* Task brief
List every city, country and continent that the text on mobile commerce mentions by name.

* Document section

####

Shopping today is as close as a touch screen, thanks to smart phones and other mobile devices that create an always-on society.

No laptop? No wallet? No problem. Today’s devices enable consumers not only to find what they want through the mobile Internet but also provide buyers with a way to pay for goods and services directly from a mobile phone.

But for mobile commerce to shift to the next gear and accelerate, payment systems providers for retailers must bear much of the initial costs or merchants will balk – and that could stall adoption faster than water in a fuel tank.

At Mobile World Congress recently in Barcelona, Google CEO Eric Schmidt said that NFC-enabled smart phones – which will empower a dramatic upshift in mobile commerce, mobile promotions and mobile payments – are a “mega-scale” opportunity. Retailers and consumers in Japan and Europe already are living mobile commerce. By 2015, worldwide shoppers will spend about $119 billion on goods and services bought through mobile device, according to ABI Research.

For m-commerce, though, to tip the mega-scale for retailers as a heavyweight instead of a feather weight, industry participants must exercise different thinking than they do now. Emerging mobile payments platforms represent a leap forward in electronic payment transactions, but those who want to claim leadership in the sector must alleviate merchant resistance to the costs of implementing the new infrastructure required for the increasingly complex environment.

The payments industry must consider the following tips if m-commerce is to rise to a higher zenith:

Subsidies For Retailers: Deployment and management of complex NFC technologies will require significant ongoing services from the retailer’s payment systems provider. Point-of-sale becomes the hub of systems complexity but the costs of deploying and managing all of this new software should be borne by the new service provider who stands to gain the most. Retailers will not invest in good faith.

####

* Data section
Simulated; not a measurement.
{"material": "amorphous SiO₂/largely crystalline HfO₂ with an oxide layer of 75% Ge and 25% Be", "family": "dipole layers between amorphous silica and largely crystalline hafnia", "design": {"dopant": "Ge", "codopant": "Be", "share": 25}, "added_cations_1e14_per_cm2": {"Be": 1.81, "Ge": 5.44}, "method": "Learned potentials made this structure. NEP89 quenched the two films, and PET-MAD relaxed them, and then, with every mass set to 25 u, melted the middle of the stack at 5000 K, held it at 3200 K for 4.5 ps, cooled it to 1400 K in 9 ps and then to 100 K, and relaxed it. r²SCAN at 500 eV (PAW, Γ point, dipole correction) then relaxed it for up to 12 steps, towards 0.12 eV/Å. Atoms tagged 0 stayed where the potentials put them, and those tagged 2 moved as one body. The undoped stacks' and crystalline oxides' values were calculated beforehand in the DFT code, with the same PAW files. A threshold shift is the vacuum step of a blank, which is the same stack with a layer of HfO₂, less this stack's.", "check_against_measurements": "This method missed its check: for six elements, differences between mean shifts were 0.32 V off, where 0.25 was allowed and predicting no change gives 0.44. That supports a large change's direction, and not its size. The other quantities are unchecked. No measured shift was compared for Be. No measured shift was compared for Ge.", "limits": "There is no silicon channel, gate metal or fixed charge, and the layer was put at the interface by hand. The potentials have no explicit long-range electrostatics. PET-MAD's energies favour large dipoles more than r²SCAN's do, so it probably exaggerates differences between layers. The slab's free faces can set its gap. The melt's height is fixed by an assumed volume for each oxide, which the added thickness mostly repeats.", "note": "This is one small glass. Its step scatters from glass to glass by 0.6 to 1.2 V, depending on the layer, so only the mean of many is a prediction. A state's shares are as the DFT code divides it among the atoms, and another division would give other shares.", "zero_of_the_shifts": "The blank only adds HfO₂ to HfO₂, which should shift nothing, yet its vacuum step lies 0.26 ± 0.05 V from that of the stack with no layer, for an unknown cause. So the zero of these shifts is unsure by about that much, and those from the blank were mostly more negative than the measured ones. This layer's mean shift is negative from the blank and positive from the stack with no layer, so the calculation doesn't show which way it moves a threshold.", "threshold_shift_of_all_cells_V": {"mean": -0.013, "standard_error": 0.083, "cells": 125, "mean_from_the_stack_with_no_layer": 0.26}, "r2SCAN": {"vacuum_step_hafnia_less_silica_eV": -0.577, "slab_gap_eV": 3.819, "highest_filled_state_shares": {"Si": 0.0, "O": 0.95, "Hf": 0.05, "Ge": 0.0, "Be": 0.0}, "lowest_empty_state_shares": {"Si": 0.02, "O": 0.6, "Hf": 0.12, "Ge": 0.25, "Be": 0.01}, "threshold_shift_V": -1.505, "largest_force_left_eV_per_angstrom": 0.099, "dopants": {"Be": {"effective_coordination_number": 3.63, "oxygen_bond_angstrom": 1.647, "share_of_its_oxygens_on_Si": 0.12, "share_of_its_oxygens_on_Hf": 0.88}, "Ge": {"effective_coordination_number": 4.1, "oxygen_bond_angstrom": 1.761, "share_of_its_oxygens_on_Si": 0.24, "share_of_its_oxygens_on_Hf": 0.62}}, "Si_O_Si_bridges": 43, "oxygens_on_one_Si": 10, "O_O_bonds": 0}, "structure_from_the_learned_potentials": {"cell_angstrom": [10.5, 10.5, 29.0], "elements": "Si Si Si O O Si O Si O O O O O Si O Si O Si O O O Si O O Si O O O O O Si Si Si O Si Si O Si O O O O Si O Si O O O O O Si Si O O O Si Si O O O Si O O Si O O O O O O O O Hf O O O Hf O O O O O O O O O O O Hf Hf O O O O Hf O Hf Hf Hf Hf Hf O O O O Hf O Hf O Hf Hf O O O O Hf O O Hf O Hf Hf Hf O O Hf Hf O Hf Hf O O O O Hf O O O O O O O O O O O Ge O O O O O O Be Ge O O Ge O O O Be Ge O Ge Ge", "tags": "1000001001111010101000100000111111001100000110100011111111101111011010001222122122122221111112211121212112121222112111222112211122122121112212211111111111111111111111", "positions_angstrom": [[3.605, 6.453, 12.112], [4.351, 6.326, 8.974], [2.448, 8.462, 8.125], [2.838, 4.144, 6.285], [7.627, 9.33, 5.427], [5.653, 1.527, 7.874], [5.219, 0.685, 9.174], [7.677, 0.293, 6.121], [6.146, 0.677, 6.555], [0.145, 5.062, 13.822], [9.911, 7.986, 10.609], [3.744, 6.314, 10.494], [4.38, 7.78, 12.564], [7.079, 5.138, 6.227], [8.174, 1.765, 11.71], [1.261, 4.443, 6.535], [1.793, 3.552, 10.634], [0.442, 7.311, 6.476], [3.975, 9.938, 11.186], [1.574, 8.473, 6.741], [0.241, 3.421, 5.733], [9.214, 2.897, 6.05], [8.486, 4.294, 12.326], [8.537, 1.519, 5.391], [8.112, 7.9, 6.057], [5.745, 7.101, 8.815], [7.882, 7.853, 7.678], [10.353, 6.924, 7.926], [9.797, 3.586, 10.214], [10.257, 0.017, 11.848], [0.308, 7.241, 9.499], [8.901, 0.362, 11.053], [8.389, 8.046, 11.073], [0.66, 5.84, 10.204], [7.291, 6.694, 8.667], [4.309, 4.074, 6.963], [8.283, 10.463, 13.684], [7.359, 9.131, 13.539], [3.362, 9.729, 8.473], [4.557, 2.524, 7.276], [8.149, 4.062, 5.666], [8.451, 0.153, 7.539], [8.473, 1.536, 8.408], [7.946, 9.601, 10.749], [3.825, 0.116, 9.728], [7.405, 5.312, 7.819], [1.497, 8.317, 9.413], [3.285, 7.091, 8.039], [7.002, 2.208, 8.477], [9.685, 7.836, 5.623], [4.499, 9.378, 12.626], [9.274, 3.073, 11.643], [7.781, 6.811, 10.2], [2.069, 6.561, 12.724], [10.332, 2.441, 12.717], [0.579, 0.962, 12.908], [2.614, 2.256, 11.118], [9.32, 1.066, 9.681], [2.033, 1.353, 12.332], [4.376, 4.826, 8.398], [1.249, 6.23, 14.101], [8.062, 7.93, 12.658], [4.064, 2.76, 11.602], [0.694, 4.307, 9.734], [0.984, 4.418, 8.154], [2.75, 1.312, 9.826], [3.849, 9.883, 14.012], [9.368, 2.627, 7.648], [7.565, 9.091, 18.42], [7.318, 6.586, 5.493], [1.026, 5.926, 5.897], [5.529, 4.662, 6.038], [1.582, 9.948, 19.495], [3.839, 6.467, 21.787], [6.326, 1.221, 23.546], [3.839, 9.967, 21.788], [5.58, 9.898, 19.202], [6.368, 6.468, 21.589], [1.121, 6.463, 21.61], [2.357, 5.195, 19.628], [6.325, 4.719, 23.543], [3.526, 1.213, 23.607], [5.266, 1.196, 20.046], [8.766, 8.215, 23.609], [1.08, 4.714, 23.566], [6.326, 8.224, 23.539], [9.095, 2.96, 21.795], [0.63, 0.231, 14.338], [7.219, 10.152, 16.491], [4.86, 2.587, 16.019], [5.078, 8.109, 19.907], [0.868, 6.248, 17.415], [8.686, 3.115, 14.807], [6.368, 9.974, 21.585], [2.378, 6.464, 23.19], [6.308, 1.193, 15.46], [0.774, 6.679, 19.514], [6.019, 2.995, 19.423], [10.213, 1.212, 22.089], [7.537, 1.828, 13.904], [7.619, 9.965, 23.174], [9.406, 7.976, 16.761], [1.122, 9.965, 21.609], [3.403, 1.136, 16.472], [6.083, 2.983, 13.412], [2.377, 2.963, 23.189], [4.651, 2.501, 18.021], [10.21, 4.712, 22.092], [5.393, 9.572, 17.136], [7.618, 6.465, 23.176], [2.377, 9.964, 23.19], [9.095, 9.963, 21.793], [2.411, 7.873, 19.418], [2.253, 1.566, 19.177], [6.37, 2.963, 21.587], [1.484, 3.358, 19.22], [6.15, 4.102, 16.288], [0.011, 8.444, 19.965], [7.618, 2.962, 23.176], [3.526, 8.214, 23.606], [4.957, 4.717, 22.07], [0.237, 9.466, 15.874], [3.98, 6.437, 19.38], [1.123, 2.959, 21.607], [3.841, 2.966, 21.791], [9.396, 1.122, 18.269], [3.723, 9.798, 15.993], [9.068, 5.172, 16.733], [4.956, 8.218, 22.068], [4.958, 1.217, 22.069], [3.674, 3.175, 14.556], [1.082, 8.216, 23.567], [8.764, 4.712, 23.607], [10.314, 0.958, 19.984], [10.211, 8.215, 22.092], [7.686, 3.872, 18.874], [7.333, 1.056, 18.281], [0.48, 10.247, 17.812], [1.082, 1.216, 23.566], [8.768, 1.211, 23.608], [10.387, 4.666, 19.869], [9.096, 6.464, 21.797], [3.525, 4.716, 23.604], [5.041, 4.704, 19.908], [7.788, 5.797, 14.576], [6.838, 6.66, 17.279], [8.97, 4.646, 13.982], [9.072, 6.408, 18.989], [7.02, 8.739, 15.06], [6.076, 9.728, 12.733], [3.577, 10.172, 18.674], [2.067, 8.893, 16.27], [2.213, 3.796, 17.366], [3.467, 1.262, 18.182], [7.307, 5.356, 16.209], [4.443, 5.266, 12.801], [9.11, 0.286, 16.347], [4.486, 3.568, 13.079], [2.384, 5.669, 15.113], [3.817, 6.208, 17.434], [10.148, 2.996, 18.082], [10.258, 6.712, 16.336], [2.379, 5.434, 16.833], [0.349, 7.343, 14.922], [9.194, 4.56, 18.474], [8.194, 7.54, 17.999]]}, "structure_after_r2SCAN": {"cell_angstrom": [10.5, 10.5, 29.0], "elements": "Si Si Si O O Si O Si O O O O O Si O Si O Si O O O Si O O Si O O O O O Si Si Si O Si Si O Si O O O O Si O Si O O O O O Si Si O O O Si Si O O O Si O O Si O O O O O O O O Hf O O O Hf O O O O O O O O O O O Hf Hf O O O O Hf O Hf Hf Hf Hf Hf O O O O Hf O Hf O Hf Hf O O O O Hf O O Hf O Hf Hf Hf O O Hf Hf O Hf Hf O O O O Hf O O O O O O O O O O O Ge O O O O O O Be Ge O O Ge O O O Be Ge O Ge Ge", "tags": "1000001001111010101000100000111111001100000110100011111111101111011010001222122122122221111112211121212112121222112111222112211122122121112212211111111111111111111111", "positions_angstrom": [[3.6, 6.527, 12.089], [4.351, 6.326, 8.974], [2.448, 8.462, 8.125], [2.838, 4.144, 6.285], [7.627, 9.33, 5.427], [5.653, 1.527, 7.874], [5.224, 0.678, 9.165], [7.677, 0.293, 6.121], [6.146, 0.677, 6.555], [0.171, 5.179, 13.789], [9.902, 8.047, 10.574], [3.74, 6.355, 10.478], [4.376, 7.846, 12.548], [7.079, 5.138, 6.227], [8.18, 1.864, 11.646], [1.261, 4.443, 6.535], [1.841, 3.627, 10.616], [0.442, 7.311, 6.476], [3.962, 10.001, 11.193], [1.574, 8.473, 6.741], [0.241, 3.421, 5.733], [9.214, 2.897, 6.05], [8.533, 4.388, 12.301], [8.537, 1.519, 5.391], [8.112, 7.9, 6.057], [5.745, 7.101, 8.815], [7.882, 7.853, 7.678], [10.353, 6.924, 7.926], [9.828, 3.608, 10.19], [10.292, 0.096, 11.81], [0.3, 7.27, 9.494], [8.906, 0.429, 11.059], [8.385, 8.112, 11.052], [0.635, 5.874, 10.21], [7.291, 6.694, 8.667], [4.309, 4.074, 6.963], [8.298, 10.6, 13.549], [7.401, 9.239, 13.512], [3.362, 9.729, 8.473], [4.557, 2.524, 7.276], [8.149, 4.062, 5.666], [8.451, 0.153, 7.539], [8.473, 1.536, 8.408], [7.948, 9.669, 10.731], [3.819, 0.138, 9.718], [7.405, 5.312, 7.819], [1.504, 8.324, 9.412], [3.285, 7.091, 8.039], [7.002, 2.208, 8.477], [9.685, 7.836, 5.623], [4.508, 9.439, 12.627], [9.287, 3.146, 11.623], [7.783, 6.856, 10.196], [2.061, 6.657, 12.662], [10.316, 2.501, 12.72], [0.605, 1.042, 12.87], [2.66, 2.322, 11.076], [9.338, 1.077, 9.663], [2.049, 1.455, 12.294], [4.376, 4.826, 8.398], [1.273, 6.347, 14.06], [8.095, 8.02, 12.644], [4.12, 2.808, 11.547], [0.712, 4.347, 9.731], [0.984, 4.418, 8.154], [2.771, 1.363, 9.789], [3.881, 9.965, 14.016], [9.368, 2.627, 7.648], [7.643, 9.264, 18.41], [7.318, 6.586, 5.493], [1.026, 5.926, 5.897], [5.529, 4.662, 6.038], [1.677, 10.146, 19.432], [3.963, 6.691, 21.718], [6.45, 1.445, 23.477], [3.963, 10.19, 21.719], [5.679, 10.09, 19.171], [6.492, 6.691, 21.52], [1.245, 6.687, 21.541], [2.476, 5.404, 19.558], [6.449, 4.942, 23.474], [3.651, 1.437, 23.537], [5.409, 1.406, 19.985], [8.89, 8.439, 23.54], [1.205, 4.938, 23.497], [6.45, 8.447, 23.47], [9.22, 3.184, 21.725], [0.691, 0.314, 14.291], [7.3, 10.346, 16.482], [4.906, 2.75, 15.998], [5.177, 8.312, 19.853], [0.946, 6.374, 17.365], [8.71, 3.267, 14.807], [6.492, 10.198, 21.516], [2.502, 6.688, 23.12], [6.374, 1.377, 15.426], [0.878, 6.887, 19.453], [6.125, 3.21, 19.361], [10.337, 1.436, 22.02], [7.596, 1.972, 13.869], [7.743, 10.189, 23.105], [9.506, 8.135, 16.762], [1.247, 10.189, 21.539], [3.482, 1.278, 16.437], [6.171, 3.122, 13.304], [2.502, 3.186, 23.12], [4.743, 2.655, 17.99], [10.334, 4.936, 22.023], [5.487, 9.729, 17.104], [7.743, 6.689, 23.107], [2.502, 10.188, 23.121], [9.219, 10.187, 21.723], [2.506, 8.078, 19.338], [2.346, 1.756, 19.124], [6.494, 3.187, 21.517], [1.616, 3.563, 19.158], [6.191, 4.281, 16.252], [0.107, 8.656, 19.885], [7.742, 3.185, 23.106], [3.65, 8.438, 23.536], [5.081, 4.94, 22.001], [0.308, 9.596, 15.859], [4.087, 6.645, 19.308], [1.247, 3.182, 21.538], [3.965, 3.189, 21.721], [9.531, 1.356, 18.161], [3.791, 9.926, 16.008], [9.14, 5.368, 16.672], [5.08, 8.442, 21.999], [5.082, 1.44, 22.0], [3.738, 3.24, 14.484], [1.206, 8.44, 23.497], [8.889, 4.935, 23.538], [10.393, 1.193, 19.9], [10.336, 8.438, 22.022], [7.815, 4.032, 18.793], [7.476, 1.241, 18.184], [0.577, 10.47, 17.741], [1.206, 1.44, 23.497], [8.892, 1.435, 23.539], [10.512, 4.861, 19.807], [9.22, 6.688, 21.728], [3.649, 4.94, 23.535], [5.162, 4.922, 19.825], [7.815, 5.937, 14.527], [6.915, 6.842, 17.249], [8.997, 4.778, 13.956], [9.157, 6.583, 18.959], [7.144, 8.903, 15.057], [6.085, 9.767, 12.717], [3.678, 10.365, 18.63], [2.136, 9.022, 16.276], [2.406, 3.971, 17.309], [3.562, 1.443, 18.139], [7.364, 5.531, 16.18], [4.433, 5.336, 12.766], [9.193, 0.443, 16.256], [4.546, 3.641, 13.012], [2.44, 5.803, 15.044], [3.894, 6.446, 17.357], [10.304, 3.23, 17.98], [10.316, 6.845, 16.309], [2.48, 5.616, 16.767], [0.394, 7.467, 14.887], [9.317, 4.76, 18.411], [8.271, 7.72, 17.978]]}, "run_times": ["melt and quench of 2 cells with the learned potential PET-MAD, 64 runs (166 atoms): 2,776 to 7,722 s each on 4 vCPUs (AMD EPYC, Intel Xeon).", "r²SCAN relaxation, 128 runs (166 atoms): 108 to 814 s each on 16 vCPUs (AMD EPYC, Intel Xeon).", "HSE06 single point, 4 runs (166 atoms): 473 to 689 s each on 16 vCPUs (AMD EPYC)."]}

####

* Result
Barcelona, Japan, Europe